Stihl expands partnership with Fairventures
Fairventures Worldwide is based in Stuttgart, Germany, and helps small farmers in the tropics cultivate degraded and deforested rainforest areas with local tree species and various crops. This is done by building relationships, empowering farmers, distributing seedlings, establishing responsible value chains, and monitoring the impact.
This so-called agroforestry provides short- and medium-term sources of income from crop and timber harvest, without destroying the rainforest or creating more monoculture plantations.
280.000 seedlings in the first phase
Fairventures has designated areas in Uganda and Borneo for the purpose of storing carbon emissions for Stihl up to 2024. By the end of October 2022, some 270.000 seedlings had been planted on an area of 139 hectares in Uganda. The seedlings were bred in local nurseries and were of fast-growing species like musizi, which are ready for harvest after 10 years. This timber can be used for timber construction. 291 small farmers are being supported by these newly cultivated areas in Uganda.
Breeding of the Stihl-seedlings for Borneo is underway. Between January and June this year, approx. 60.000 seedlings will be planted on an area of 75 hectares in cooperation with local 100 farmers.
120.000 tons of carbon will be stored
This forestry project alone will store approx. 120.000 carbon and prevent it from coming out into the atmosphere.

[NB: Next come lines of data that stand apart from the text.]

[HSE06 ΔSCF on r2SCAN+rVV10 geometries] gaseous bis(hexafluoroacetylacetonato)palladium (Pd(hfac)2), C atom (bonded to 3 F and C; one of 4 alike), free molecule (remark: its lab check passed, but lacked some of these elements): C 1s BE (vs. E_vac, one-point calibration to experiment) = 298.94 eV, C 1s core-level shift with respect to C bound to 4 H atoms in gaseous CH₄ = 8.09 eV
[rev-vdW-DF2] Ag in place of one Ta atom 4.0 Å below the Al-terminated Al3Ta(110) surface (remark: this method missed its lab check on pure metals): Ag-for-Ta substitution energy vs. solid silver and tantalum = 1.57 eV
[PBEsol on HSE06 geometries] alpha-quartz SiO₂ in P3₂21, Feᵢ, charge +1, spin 3/2, about C2 symmetry, nucleus: Si with 4 O at 1.60 to 1.65 Å, 3.25 Å from the atom with the most spin, mean of 2 alike: net spin within the atom's Voronoi cell = 0.001 electrons
[HSE06 on r2SCAN geometries] amorphous Ga₂O₃ (a-Ga₂O₃), O atom (neighbours Ga at 1.88 Å (which has 5 O), Ga at 1.90 Å (5 O), Ga at 1.95 Å (5 O); H at 2.21 Å; 2.21 Å from the defect) at interstitial H (charge 0; as H on metal; nearest metals Ga at 1.8 Å, Ga at 2.5 Å, Ga at 2.5 Å, Ga at 2.8 Å and Ga at 3.0 Å) (remark: a learned potential made the glass; this form is never the stable one in HSE06): ¹⁷O a_iso = -42.9 MHz, smallest-magnitude principal value of the ¹⁷O hyperfine tensor = -32.0 MHz, intermediate-magnitude ¹⁷O A-tensor principal component = -32.4 MHz, principal value of A(¹⁷O) with the largest magnitude = -64.3 MHz
[rev-vdW-DF2] CH3C(C)CH adsorbed on Ru(0001) precovered with 2.0 CN per nm², 1.02 nm² cell: net QTAIM charge on the adsorbate = -0.72 e, adsorption-induced work function change = -0.55 eV, highest unscaled harmonic adsorbate frequency ω_max = 3028 1/cm
[r2SCAN ΔSCF] zircon (ZrSiO₄), v_{O}, charge 0, atom: Si with 3 O at 1.67 to 1.68 Å, 1.4 Å from the defect (remark: such values missed their lab check; the frozen core may make Si's shifts 10 to 20% too large): Si 2p BE shift vs. pristine crystal = -1.18 eV, Si 2p initial-state CLS vs. defect-free bulk = -0.47 eV, final-state relaxation contribution to the Si 2p BE shift from the perfect-lattice value = -0.71 eV
[HSE06 on r2SCAN+rVV10 geometries] isolated slab with 6 metal-atom layers built from bulk P21/c ZrO₂ in the (001) orientation, uncapped, biaxial strain: +3% (remark: not checked against measurements; the k-mesh can miss a band edge): mean IE of the two faces = 7.83 eV, electron affinity referenced to the mean vacuum level of the two surfaces = 2.75 eV, theoretical band-gap energy (counting any surface states) = 5.1 eV
[r2SCAN+rVV10] Si(100)-(2×1), with one F on each dimer atom, etch step (*O)(*Si)(*SiF)SiF + HF(g) → (*Si)(*SiF)SiF2···*OH (HF adding across the Si-O back bond; O inserted in one of its back bonds), 1.18 nm² cell: Si-F distance at the transition state (a bond that the reaction forms) = 1.93 Å, O-H distance at the transition state (a bond that the reaction forms) = 1.15 Å, fluorine–hydrogen separation in the transition state for the bond that breaks = 1.24 Å, TS imaginary frequency (lower bound) = 763 1/cm
[r2SCAN on r2SCAN+rVV10 geometries] amorphous Si2N2O, reaction Si-O + HCl → Si-Cl + H-O of one molecule with one Si-O bond, at one 1.63 Å bond picked for a low transition state, with the attacked Si bonded to 3 O and 1 N, and the leaving O to 2 Si at an angle of 122° to the bond (remark: not checked against measurements; a learned potential made the glass): E(pre-reaction complex) − E(empty glass) − E(free molecule) = 0.31 eV
[harmonic transition-state theory on optB88-vdW//rev-vdW-DF2] reaction Al(CH3CH(CH2)CH3)3I* → Al(CH3CH(CH2)CH3)2I* + CH3CH(CH2)CH3* on Al-terminated θ-CuAl2(001) (remark: the same calculation in rev-vdW-DF2 missed its lab check on barriers; only an estimate, as no saddle converged): log10(kf/s⁻¹) at 200 °C = 9.5, log10(kf/s⁻¹) at 300 °C = 10.1, log10(kf/s⁻¹) at 400 °C = 10.6, log10 of the reverse reaction rate per site in s⁻¹ at unit coverages and 300 °C = 5.7
[ωB97M(2)//PBE0-D3(BJ)] gas-phase reaction Ir(MeCp)(C2H4)2 → Ir(C2H4)2 + MeCp (remark: not checked against measurements; far from the other functionals): bond dissociation enthalpy at 298 K = 396.4 kJ/mol
[HSE] InGaZnO4 in P2/m, Mn on Ga's site, Ga and Zn ordered in rows, charge +2, spin 1, about Cs symmetry, nucleus: In with 6 O at 2.13 to 2.28 Å, 3.61 Å from the atom with the most spin, mean of 2 alike (remark: the isotropic part lacks core polarization): ¹¹⁵In hyperfine A-tensor eigenvalue with the smallest absolute value = 4.27 MHz, A(¹¹⁵In) principal value (second largest in magnitude) = 4.43 MHz, principal ¹¹⁵In hyperfine coupling constant of largest magnitude = 8.18 MHz
[a collision-limit estimate on ωB97M-V//PBE0-D3(BJ) with Lindemann falloff] gas-phase reaction Mo(N(CH3)2)4 → Mo(N(CH3)2)3 + N(CH3)2 (remark: not checked against measurements; the products need a change of spin): decadic logarithm of the maximum rate coefficient in s⁻¹ at 300 °C in 100 Pa of N₂ = -5.5
[r2SCAN+rVV10] (21-30)-plane 180° domain wall of wz-GaN, stepped IDB* (a kink each 2½ cells), propagating through movement of those kinks, under +5% c-plane biaxial strain (remark: not checked against measurements): DW energy = 284 mJ/m², domain-wall migration barrier per unit area = 148.1 mJ/m², critical field for barrierless motion of the entire domain wall at 0 K = 21 MV/cm, polarization change across the domain wall = 234.5 μC/cm²
[PBEsol + non-self-consistent spin-orbit coupling on rescaled r2SCAN geometries] Mo₃Al in Pm-3n, free-standing 0.93 nm thick (100) film, 7 atomic planes, top and bottom surfaces both Al/Mo-terminated, 300 K, in-plane transport along the more conductive <100> direction (remark: not checked against measurements): ballistic conductance per unit width G/W = 7.35 G₀/nm, ballistic Landauer conductance per cross-sectional area G/A = 0.617 ×10¹⁵ S/m², Sharvin conductance per unit area relative to the bulk value = 1.11, conductivity relative to bulk at the same constant relaxation time = 0.836
[ωB97M-V//r2SCAN+rVV10] MgCl2(10-14), ligand transfer Cl* + H(Me2amd) → Me2amd* + HCl (Me2amd = N,N'-dimethylacetamidinate), which hands Me2amd to a top Mg atom (originally bonded to 5 Cl), 1.56 nm² cell (remark: not checked against measurements; the product has a lower form): E_rxn, isolated reactants to isolated products = 0.96 eV, reaction energy of the product desorption step = 0.63 eV
[scalar-relativistic Hartree-Fock] an isolated pair of neutral Xe and Pt atoms, lowest electronic state found, relative to the separate atoms (remark: not checked against measurements; lacks spin-orbit coupling, which matters here): interatomic potential at 1.2 Å = 144.9 eV, interatomic potential at 1.3 Å = 93.68 eV, interatomic potential at 1.4 Å = 60.96 eV, interatomic potential at 1.5 Å = 39.82 eV, interatomic potential at 1.6 Å = 26.02 eV, interatomic potential at 1.8 Å = 10.98 eV
[r2SCAN+rVV10//rev-vdW-DF2] net ALD reaction MoCl₅(g) + 13/12 Si₃H₈(g) → MoSi₂(s) + 13/3 H₂(g) + 5/4 SiCl₄(g) (remark: this method missed its lab check, putting depositions too far uphill): reaction energy (electronic) = -5.42 eV, free energy of reaction, ΔGr, at 200 °C and a partial pressure of 1 bar for each gas = -6.97 eV, free energy of reaction, ΔGr, at 300 °C and a partial pressure of 1 bar for each gas = -7.25 eV, free energy of reaction, ΔGr, at 400 °C and a partial pressure of 1 bar for each gas = -7.54 eV
[PBE0-D3(BJ)] gaseous AlMe2Cl(thf), thf: tetrahydrofuran: distance from the central Al to the ligand C atom = 1.958 Å, distance from the central Al to the ligand Cl atom = 2.175 Å, distance from the central Al to the ligand O atom = 1.950 Å, IAO partial charge of the central Al atom = 1.07 e, Bader charge of the central Al atom = 2.38 e
[ωB97M-V//PBE0-D3(BJ)] gas-phase reaction GeH3(NHtBu) → GeH3(NH2) + Me2C=CH2 (remark: not checked against measurements): one-step enthalpy of the transition state relative to the reactants at 298 K = 281.6 kJ/mol, one-step Gibbs energy of the transition state relative to the reactants at 298 K and 1 bar = 281 kJ/mol, one-step Gibbs energy of the transition state relative to the reactants at 500 K and 1 bar = 281 kJ/mol, one-step Gibbs energy of the transition state relative to the reactants at 700 K and 1 bar = 281 kJ/mol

Apart from that the timber that will be harvested in about 10 years will be used for plywood that can be used instead of wood from high-value trees. The low weight of the timber opens new possibilities to develop new types of engineered wood for construction.
Monitoring through an app
To monitor the project and record the location of every single tree, an app is used. The app, known as TREEO, keeps track of growth and how much carbon is stored. It delivers data that helps optimize planting activities and provides targeted advice and support to small farmers. And not least, Stihl can follow the plants, where they are located, and how much carbon is stored.
Read the press release from Stihl here.
Carbon storage – the eternal topic
We have written a lot about carbon storage here at nordicwoodjournal.com. It seems to be a theme that cannot be discussed enough. For many, it’s a solution to climate change and for others, there is money to be made on carbon storage. The forestry business seems to agree that carbon storage should be displayed as a benefit of forestry. Keep the business going as usual.
Stihl is active in the markets where this planting project takes place. So, to store carbon there may be logic. On the other hand, Stihl has its seat and main production in Germany which is far away from Uganda and Borneo. Wouldn’t it be better to store carbon closer to where the pollution is?
Critics will say that carbon emission is a global problem and therefore it doesn’t matter where the carbon is stored as long as it is stored. The problem is to be sure that the planting actually takes place. In Stihl’s case, it seems that they have solved that problem with an app.
We wrote about a Swedish forest owner who sold carbon storage to a company located within one hour drive from the forest in question. In that case, the buyer wanted to go to the storage site every now and then, and even take customers there to show that the forest actually existed. They don’t need an app, just a car and time.
Well, no matter how it’s done the carbon storage business is interesting and it will be exciting to see how it develops.